With the aim of reducing the number of local residents opting for traditional burials by 10 percent come 2017, the city is no longer supplying tombs that are larger than 1 square meter in size, authorities said Tuesday.
Shanghai Funeral and Interment Management Office said that the move was made this week in an attempt to shift traditional mind-sets on burial practices and preserve the city's limited land space.
"The city only has some 4.5 million square meters set aside for graveyards, of which 70 percent is currently being utilized," Lü Chunling, chief of Shanghai Funeral and Interment Management Office, told the Global Times Tuesday. "We hope more people can adopt burial practices that will be a good fit for the city's urban planning."
While most local residents choose to spend between 40,000 yuan ($6349.2) and 50,000 yuan on a 1.5-square-meter tomb for one or two bodies, he said that a pair of bodies can still fit comfortably in a tomb of 1 square meter.

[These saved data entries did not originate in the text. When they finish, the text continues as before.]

# Simulated properties of NaFeCuO2, polymorph S1 (part 3 of 3)

The nominal charges in NaFeCuO2 are Na +1, Fe +2, Cu +1 and O -2. A structure search gave the polymorphs and their orderings their names. “The learned potential” is the interatomic potential of that search. PET-MAD and PET-OMat are open learned potentials, and are named wherever they're used. Our DFT code, like VASP, is a plane-wave DFT code. These logs supplement a report on the compound, whose other calculations supply the inputs that aren't derived here.

S107, an ordered state of polymorph S1, as relaxed in r²SCAN+rVV10 with no U, in fractional coordinates:
P1; a 3.006, b 15.359, c 15.698, α 104.0, β 90.0, γ 95.6
Na 0.476 0.923 0.407
Na 0.651 0.280 0.371
Na 0.292 0.555 0.415
Na 0.976 0.925 0.241
Na 0.146 0.268 0.196
Na 0.473 0.920 0.072
Na 0.641 0.260 0.021
Na 0.970 0.912 0.899
Na 0.789 0.550 0.594
Na 0.468 0.908 0.731
Na 0.971 0.914 0.569
Na 0.150 0.280 0.549
Fe 0.065 0.105 0.392
Fe 0.889 0.748 0.088
Fe 0.562 0.100 0.223
Fe 0.883 0.737 0.416
Fe 0.058 0.090 0.053
Fe 0.390 0.750 0.254
Fe 0.556 0.087 0.886
Fe 0.378 0.728 0.578
Fe 0.059 0.091 0.722
Fe 0.385 0.741 0.920
Fe 0.563 0.100 0.558
Fe 0.879 0.729 0.749
Cu 0.290 0.548 0.992
Cu 0.734 0.435 0.220
Cu 0.296 0.560 0.245
Cu 0.231 0.430 0.098
Cu 0.793 0.555 0.120
Cu 0.660 0.289 0.841
Cu 0.728 0.423 0.972
Cu 0.159 0.286 0.718
Cu 0.224 0.417 0.847
Cu 0.788 0.545 0.866
Cu 0.723 0.414 0.723
Cu 0.287 0.544 0.741
O 0.529 0.032 0.320
O 0.922 0.816 0.990
O 0.352 0.676 0.018
O 0.102 0.180 0.295
O 0.026 0.025 0.153
O 0.924 0.819 0.328
O 0.348 0.666 0.342
O 0.597 0.168 0.124
O 0.028 0.030 0.484
O 0.425 0.822 0.161
O 0.855 0.679 0.182
O 0.603 0.182 0.465
O 0.020 0.014 0.811
O 0.418 0.807 0.491
O 0.840 0.651 0.506
O 0.594 0.162 0.796
O 0.524 0.020 0.647
O 0.417 0.805 0.819
O 0.848 0.666 0.850
O 0.099 0.172 0.632
O 0.521 0.015 0.982
O 0.913 0.797 0.652
O 0.338 0.646 0.680
O 0.091 0.158 0.958
Na has 3 or 6 O at 2.22–2.46 Å; Fe has 6 O at 2.01–2.26 Å; Cu has 0 or 1 O at 1.89–2.02 Å; Cu–Cu contacts of 2.39–2.48 Å.
By those neighbours, the Na polyhedra share corners and edges with one another and form chains and sheets; the Fe polyhedra share edges with one another and form sheets; no two Cu share an anion. All the bonds between cations and anions together form isolated groups and sheets.

A calculation below may use another cell or other axes, or relax the structure again.

## Field gradients and hyperfine fields at the nuclei of NaFeCuO2, polymorph S1

A nucleus with a spin above 1/2 isn't spherical, so its energy depends on its direction in the gradient of the electric field at its site. That gradient is a traceless tensor, zero at a cubic site, and comes mostly from the atom's own p and d electrons close to the nucleus. It is therefore a sensitive mark of how a site is bonded. Its principal values are ordered so that |Vxx| ≤ |Vyy| ≤ |Vzz|, and it is described by Vzz and the asymmetry η = |Vxx − Vyy|/|Vzz|. The sign of Vzz means little where η is near 1.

Lü went on to say that the office is working on other "land-saving" incentives that are intended to allow people to "play a significant role in the future development and sustainability of the city."
To this end, authorities are looking at ways to increase the current 400 yuan-subsidy for sea burials to 2,000 yuan, said Lü, acknowledging that building public interest in the alternative burial practice introduced by the city in 1991, would not be without tough challenges.

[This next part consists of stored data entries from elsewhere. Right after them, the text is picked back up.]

# Simulated properties of Au5I4Cl, polymorph F1 (part 3 of 3)

The nominal charges in Au5I4Cl are Au +1, I -1 and Cl -1. A structure search gave the polymorphs and their orderings their names. “The learned potential” is the interatomic potential of that search. PET-MAD and PET-OMat are open learned potentials, and are named wherever they're used. Our DFT code, like VASP, is a plane-wave DFT code. These logs supplement a report on the compound, whose other calculations supply the inputs that aren't derived here.

F1-219, an ordering of polymorph F1, as relaxed in r²SCAN+rVV10 with no U, in fractional coordinates:
P1; a 9.499, b 9.500, c 14.406, α 82.7, β 74.5, γ 89.8
Au 0.056 0.400 0.246
Au 0.955 0.097 0.253
Au 0.952 0.103 0.753
Au 0.651 0.202 0.754
Au 0.651 0.200 0.249
Au 0.553 0.901 0.246
Au 0.550 0.903 0.755
Au 0.253 0.005 0.754
Au 0.245 0.002 0.252
Au 0.150 0.703 0.246
Au 0.147 0.697 0.754
Au 0.849 0.802 0.758
Au 0.858 0.798 0.246
Au 0.757 0.498 0.247
Au 0.746 0.497 0.755
Au 0.447 0.599 0.756
Au 0.453 0.602 0.246
Au 0.351 0.303 0.246
Au 0.349 0.299 0.754
Au 0.048 0.397 0.750
I 0.846 0.926 0.911
I 0.061 0.278 0.593
I 0.268 0.385 0.088
I 0.648 0.822 0.400
I 0.430 0.725 0.910
I 0.667 0.081 0.599
I 0.870 0.171 0.097
I 0.238 0.630 0.401
I 0.035 0.512 0.907
I 0.260 0.882 0.601
I 0.452 0.985 0.095
I 0.842 0.412 0.404
I 0.859 0.679 0.603
I 0.433 0.218 0.403
I 0.459 0.478 0.600
I 0.669 0.580 0.092
Cl 0.045 0.023 0.391
Cl 0.640 0.323 0.891
Cl 0.059 0.774 0.108
Cl 0.250 0.125 0.891
Au has 2 I/Cl at 2.39–2.64 Å.
By those neighbours, the Au polyhedra share corners with one another and form chains. All the bonds between cations and anions together form chains.

A calculation below may use another cell or other axes, or relax the structure again.

## Molecular dynamics of Au5I4Cl, polymorph F1

Classical molecular dynamics in a learned interatomic potential, by velocity Verlet with stochastic rescaling of the velocities and of the cell, which sample the constant-temperature, constant-pressure ensemble. It asks whether the structure survives heat, where it melts, and how its atoms move. The nuclei are classical, which overstates the heat capacity and the expansion of light or stiffly bound atoms near room temperature, and understates their motion. The potential has no explicit electrons. The runs last tens of picoseconds in small boxes, so surviving them shows that nothing happens quickly, and says nothing of slow decomposition.

Polymorph F1 has several orderings. Those run were F1-219 (35%) and F1-58 (33%), with the shares that they stand for at 300 K, by which the averages are weighted. No run is long enough for the orderings to come to equilibrium, so each keeps the one that it began with unless atoms are seen to move.

### Ordering F1-219

#### The box

Relaxed again in the learned potential, the cell has 40 atoms, with a = 9.502, b = 9.510 and c = 14.014 Å, α = 82.5°, β = 74.2° and γ = 89.9°. Its volume is 30.189 Å³ per atom, 2.8% less than in r²SCAN+rVV10. This is the smallest cell with its shortest edges, and all directions below refer to it.

| Atom | Element | x | y | z |
| --- | --- | --- | --- | --- |
| 1 | Au | 0.0559 | 0.3996 | 0.2455 |
| 2 | Au | 0.9543 | 0.0959 | 0.2549 |
| 3 | Au | 0.9531 | 0.1027 | 0.7524 |
| 4 | Au | 0.6520 | 0.2024 | 0.7539 |
| 5 | Cl | 0.0434 | 0.0209 | 0.3950 |
| 6 | I | 0.8452 | 0.9249 | 0.9126 |
| 7 | I | 0.0631 | 0.2785 | 0.5898 |
| 8 | I | 0.2697 | 0.3836 | 0.0863 |
| 9 | Au | 0.6518 | 0.1991 | 0.2501 |
| 10 | Au | 0.5515 | 0.9016 | 0.2463 |
| 11 | Au | 0.5505 | 0.9030 | 0.7552 |
| 12 | Au | 0.2523 | 0.0043 | 0.7547 |
| 13 | I | 0.6480 | 0.8203 | 0.4010 |
| 14 | I | 0.4288 | 0.7244 | 0.9121 |
| 15 | I | 0.6695 | 0.0816 | 0.5968 |
| 16 | I | 0.8716 | 0.1734 | 0.0963 |
| 17 | Au | 0.2441 | 0.0022 | 0.2536 |
| 18 | Au | 0.1501 | 0.7034 | 0.2438 |
| 19 | Au | 0.1474 | 0.6979 | 0.7536 |
| 20 | Au | 0.8483 | 0.8012 | 0.7576 |
| 21 | I | 0.2362 | 0.6297 | 0.4017 |
| 22 | I | 0.0344 | 0.5122 | 0.9091 |
| 23 | I | 0.2606 | 0.8842 | 0.5987 |
| 24 | I | 0.4524 | 0.9875 | 0.0938 |
| 25 | Au | 0.8582 | 0.7979 | 0.2438 |
| 26 | Au | 0.7553 | 0.4979 | 0.2471 |
| 27 | Au | 0.7455 | 0.4971 | 0.7556 |
| 28 | Au | 0.4466 | 0.6000 | 0.7554 |
| 29 | I | 0.8419 | 0.4126 | 0.4051 |
| 30 | Cl | 0.6396 | 0.3224 | 0.8933 |
| 31 | I | 0.8590 | 0.6793 | 0.6003 |
| 32 | Cl | 0.0594 | 0.7753 | 0.1043 |
| 33 | Au | 0.4523 | 0.6024 | 0.2458 |
| 34 | Au | 0.3520 | 0.3021 | 0.2468 |
| 35 | Au | 0.3489 | 0.2980 | 0.7541 |
| 36 | Au | 0.0485 | 0.3966 | 0.7494 |
| 37 | I | 0.4338 | 0.2173 | 0.4065 |
| 38 | Cl | 0.2489 | 0.1246 | 0.8932 |
| 39 | I | 0.4598 | 0.4787 | 0.5975 |
| 40 | I | 0.6682 | 0.5800 | 0.0894 |

It was repeated 2×2×2 times, which gives 320 atoms and a box 18.3 Å wide at its narrowest. The time step was 3 fs, set by the lightest atom.

#### Heating until it flows

Three independent runs began at 100 K and were heated at 20 K/ps at zero pressure, with the cell free to change size and shape. The first run's table has every element. Each row is a mean over 2 ps. An element's order is the projection of its 20 strongest Bragg amplitudes on those of the crystal at rest, Re Σ F(hkl) F₀(hkl)* / Σ |F₀(hkl)|². Vibration lowers it gently, and melting takes it to 0. Its move is the mean squared shift, in Å², of its atoms' mean positions since two rows before. The order counts as lost from where its mean over the atoms stays under 0.25, which sliding layers or turning groups can bring about too. The box flows from where every element's move stays over 1.5 Å².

Time, is perhaps, the biggest obstacle for authorities, who are hoping to cut the number of traditional burial proponents from 80 percent to 70 percent in the next five years, according to Wang Hongjie, chairman of Shanghai Funeral Industry Association.

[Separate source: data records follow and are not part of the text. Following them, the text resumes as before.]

    476       1.8789      2.00000
    477       1.9155      2.00000
    478       2.1406      2.00000
    479       2.2372      2.00000
    480       3.8295      0.00000
    481       3.8613      0.00000
    482       3.8702      0.00000
    483       3.9117      0.00000
    484       3.9470      0.00000
    485       3.9703      0.00000
```

The mean potential at the atoms differs from the perfect cell's so that −0.049 eV is added to each, and the perfect cell's highest filled level, 2.193 eV, is taken away. The shares are from VASP's projections on the atoms.

| Band | Level (eV) | Filling | Atoms spanned | Largest shares |
|---|---|---|---|---|
| 479 | 0.00 | 1.00 | 4.7 | Au114 44%, Ag105 8%, O68 6% |
| 480 | 1.59 | 0.00 | 18.3 | V94 14%, V99 11%, V91 8% |

VASP's potentials at the atoms were these, in eV.

```
       1 -76.1365       2 -75.9805       3 -76.2088       4 -76.6210       5 -76.1398
       6 -76.3577       7 -76.2237       8 -75.9700       9 -76.4274      10 -76.5718
      11 -76.3997      12 -76.3107      13 -76.1725      14 -76.0439      15 -76.4933
      16 -76.7716      17 -76.2066      18 -76.3351      19 -76.2049      20 -76.3254
      21 -76.4925      22 -76.6133      23 -76.4458      24 -76.4024      25 -76.1592
      26 -76.1935      27 -76.2033      28 -76.6491      29 -76.2132      30 -76.7453
      31 -76.3031      32 -75.9616      33 -76.3987      34 -76.7817      35 -76.3924
      36 -76.4971      37 -76.1522      38 -75.9789      39 -76.1709      40 -76.5384
      41 -76.1331      42 -76.3625      43 -76.2571      44 -75.9575      45 -76.4081
      46 -76.5477      47 -76.3466      48 -76.3453      49 -76.1919      50 -76.0687
      51 -76.5323      52 -76.8390      53 -76.2302      54 -76.3236      55 -76.1537
      56 -76.3903      57 -76.4461      58 -76.6248      59 -76.5129      60 -76.4331
      61 -76.1126      62 -76.1804      63 -76.1849      64 -76.6600      65 -76.2027
      66 -76.6798      67 -76.3136      68 -75.8765      69 -76.4074      70 -76.8177
      71 -76.3838      72 -76.4849      73 -12.4111      74 -12.4194      75 -12.4251
      76 -12.3844      77 -13.1451      78 -56.6586      79 -56.8958      80 -56.6705
      81 -56.9447      82 -56.8883      83 -56.8237      84 -56.6823      85 -56.9271
      86 -56.5832      87 -57.1363      88 -56.7983      89 -56.8883      90 -56.6177
      91 -56.8903      92 -56.6547      93 -56.8039      94 -56.9906      95 -56.7643
      96 -56.7311      97 -57.0468      98 -56.5108      99 -57.1620     100 -56.7972
     101 -56.9017     102 -79.1227     103 -79.2126     104 -79.1864     105 -79.5949
     106 -79.2140     107 -79.1655     108 -79.2220     109 -79.6918     110 -74.9349
     111 -75.1410     112 -75.4170     113 -75.3063     114 -74.7788     115 -75.2245
     116 -75.3753     117 -75.3736     118 -91.3927     119 -91.5162     120 -91.5023
     121 -91.4594
```

The point-charge model gives +0.107 eV for the images. Beyond 5.82 Å the 63 far atoms' potentials differ from the model's by −0.025 V, with a scatter of 0.025 V. So E_corr = 0.107 − (+1)(−0.025) = +0.132 eV.

E_defect − E_perfect = −1797.1949 − (−1785.1356) = −12.059 eV.

With the second sampling of k the same atoms gave this.

```
   1 F= -.17971925E+04 E0= -.17971925E+04  d E =-.688855E-43
```

There the difference is −1797.1925 − (−1785.1307) = −12.062 eV. The error bar is √(0.003² + 0.025² + 0.001²), which is rounded to 0.03 eV.

Against the pure elements, with E_F = 0, E_f = −12.059 + (0.132) − (−5.710) + (+1)(1.759) = −4.46 ± 0.03 eV. It becomes −4.46 − (−3.69) = −0.77 eV when fixed by the rival phases.

##### Charge 0

VASP printed this energy after each step of the relaxation, in eV, and then these last iterations.

```
   1 F= -.17925507E+04 E0= -.17925491E+04  d E =-.320747E-02  mag=    -1.0002
   1 F= -.17924625E+04 E0= -.17924595E+04  d E =-.179246E+04  mag=    -1.0000
   2 F= -.17932741E+04 E0= -.17932728E+04  d E =-.179327E+04  mag=    -0.9854
   3 F= -.17931819E+04 E0= -.17931817E+04  d E =-.179318E+04  mag=    -1.0201
   4 F= -.17933592E+04 E0= -.17933590E+04  d E =-.179336E+04  mag=    -0.9961
   5 F= -.17933721E+04 E0= -.17933721E+04  d E =-.179337E+04  mag=    -0.9952
   6 F= -.17934233E+04 E0= -.17934232E+04  d E =-.179342E+04  mag=    -0.9987
   7 F= -.17934447E+04 E0= -.17934447E+04  d E =-.179344E+04  mag=    -1.0008
   8 F= -.17934631E+04 E0= -.17934631E+04  d E =-.179346E+04  mag=    -1.0007
   9 F= -.17934717E+04 E0= -.17934717E+04  d E =-.179347E+04  mag=    -1.0001
  10 F= -.17934762E+04 E0= -.17934762E+04  d E =-.179348E+04  mag=    -1.0003
  11 F= -.17934800E+04 E0= -.17934800E+04  d E =-.179348E+04  mag=    -1.0002
  12 F= -.17934836E+04 E0= -.17934836E+04  d E =-.179348E+04  mag=    -0.9991
  13 F= -.17934869E+04 E0= -.17934869E+04  d E =-.179349E+04  mag=    -1.0004
  14 F= -.17934905E+04 E0= -.17934905E+04  d E =-.179349E+04  mag=    -1.0002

"It's hard for people to accept new twists to traditional customs," he told the Global Times Tuesday. "Chinese people have for centuries believed that land burials bring peace to the deceased."
But with virtually zero interest from the public in flower bed burials - launched by the city just three years ago - and as sea burials fail to account for even 1 percent of the city's burials, the target is still a ways off, he said.
"Even people who know that the new methods are better for the city's future and sustainability still need more time to accept the impact of these modern realties," he added.